The x-intercept of a linear equation is where the line crosses the x-axis on a coordinate plane. This point has a y-value of zero because it lies on the horizontal axis itself, meaning the equation is solved by finding where the output, or 'y', of the line equals zero.
To find the x-intercept, you substitute 0 for y in the equation and solve for x. For the equation \(6x - 2y - 12 = 0\), setting \(y=0\) gives us the equation \(6x - 12 = 0\).
From this step, solving for x involves a few simple steps:

• Add 12 to both sides to get \(6x = 12\).
• Divide both sides by 6 to isolate x, resulting in \(x = 2\).

Thus, the x-intercept for this equation is the point (2, 0).

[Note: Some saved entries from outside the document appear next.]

TiGaSi4 [P1]; ML-DFT (r2SCAN); bulk modulus 120 GPa
ScZrGaAl [P2/m]; ML-DFT (r2SCAN); bulk modulus 96 GPa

AuRh8Pt7Zn8Al8 (#1)
functional: ML-r2SCAN meta-GGA
estimated electronic band gap: 0.0 eV

Ni2FeSr4C5 (#12)
functional: ML-r2SCAN+rVV10
estimated electronic band gap: 0.0 eV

ZnCdTe2 (space group I-42d), interstitial Te, in the growth that favours it most by ML-r2SCAN with HSE06 band edges (remark: further charges may be stable) => formation energy with Fermi level in mid gap 2.06 eV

Machine-learning estimates for possibly hypothetical materials.

ML-DFT (r2SCAN) run on cubic Cs2CeCl6 (cesium hexachlorocerate(IV)) (Fm-3m), (110) face finished: valence band maximum below the vacuum level = 7.5 eV
ML-DFT (r2SCAN) run on tetragonal TiMgN2(001) surface (I4_1/amd) finished: valence band maximum below the vacuum level = 4.2 eV
ML-DFT (r2SCAN) run on monoclinic BiLi2AsS4(001) surface (P2_1) finished: valence band maximum below the vacuum level = 5.6 eV
ML-DFT (r2SCAN) run on tetragonal NdLiCl4(110) surface (I4_1/a) (remark: 4f levels left out) finished: valence band maximum below the vacuum level = 8.1 eV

This means the line will touch the x-axis at the point where x equals 2.

The y-intercept is the point where the line of the equation crosses the y-axis. At this crossing point, the x-value is always zero because the line reaches the y-axis when there is no movement along the x-axis.
To find the y-intercept, you make x equal to zero in the equation and then solve for y. For the equation \(6x - 2y - 12 = 0\), replacing x with 0 gives us the equation \(-2y - 12 = 0\).
From this point, you solve for y:

• Add 12 to both sides to obtain \(-2y = 12\).
• Divide each side by -2 to solve for y, which gives \(y = -6\).

The y-intercept here is (0, -6). This signifies the line will intersect the y-axis at the point where y equals -6.

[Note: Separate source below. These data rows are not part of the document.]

Predictions of a model fitted to DFT for real and hypothetical materials

With ML-r2SCAN with HSE06's shift, we obtain for amorphous titanium hafnium silicon oxide (Hf/(Ti+Hf+Si) = 0.36, Si/(Ti+Hf+Si) = 0.11) (remark: a learned potential made the glass; this method failed a lab check) a refractive index at a wavelength of 633 nm of 2.177.
Calculations on amorphous Na0.68Al0.22Hf0.1Ox with ML-r2SCAN with HSE06's shift (remark: a learned potential made the glass; this method failed a lab check) yield a refractive index at a wavelength of 633 nm of 1.667.
Calculations on amorphous La62Si21B11W6 oxide with ML-r2SCAN with HSE06's shift (remark: a learned potential made the glass; this method failed a lab check) yield a refractive index at a wavelength of 633 nm of 1.926.
With ML-r2SCAN with HSE06's shift, we obtain for amorphous ScMgSrOx (Sc:Mg:Sr = 82:13:5) (remark: a learned potential made the glass; this method failed a lab check) a refractive index at a wavelength of 633 nm of 2.037.
With ML-r2SCAN with HSE06's shift, we obtain for amorphous Na41Ba36Ni23 oxide (remark: a learned potential made the glass; this method failed a lab check) a refractive index at a wavelength of 633 nm of 1.908.
Calculations on amorphous Al–Mo (65 at.% Al and 35 at.% Mo, 2.384 g/cc) with ML-r2SCAN with HSE06's shift (remark: a learned potential made the glass; this method failed a lab check) yield a refractive index at a wavelength of 633 nm of 2.81.
Calculations on amorphous Al43Zn39Fe18 oxide with ML-r2SCAN with HSE06's shift (remark: a learned potential made the glass; this method failed a lab check) yield a refractive index at a wavelength of 633 nm of 1.837.
Calculations on amorphous Al0.73Hf0.18Lu0.09Ox with ML-r2SCAN with HSE06's shift (remark: a learned potential made the glass; this method failed a lab check) yield a refractive index at a wavelength of 633 nm of 1.791.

A coordinate plane is a two-dimensional plane formed by two perpendicular number lines: the x-axis, which is horizontal, and the y-axis, which is vertical. These axes intersect at a point known as the origin, labeled as (0, 0). Each point on the plane can be identified by an ordered pair of numbers, or coordinates.
The first number, known as the x-coordinate, indicates the position along the x-axis, while the second number, the y-coordinate, specifies the position along the y-axis.
To graph a linear equation, like \(6x - 2y - 12 = 0\), you need at least two points. The x-intercept (2, 0) and y-intercept (0, -6) are perfect choices. Here’s how you plot them:

• Locate the x-intercept: Move 2 units to the right of the origin along the x-axis, without moving up or down.
• Mark the coordinates (2, 0) on the plane.
• Find the y-intercept: Move 6 units below the origin on the y-axis.
• Place the point (0, -6) on the plane.

Once these points are plotted, draw a straight line passing through them; this line represents all the solutions to the linear equation on the coordinate plane.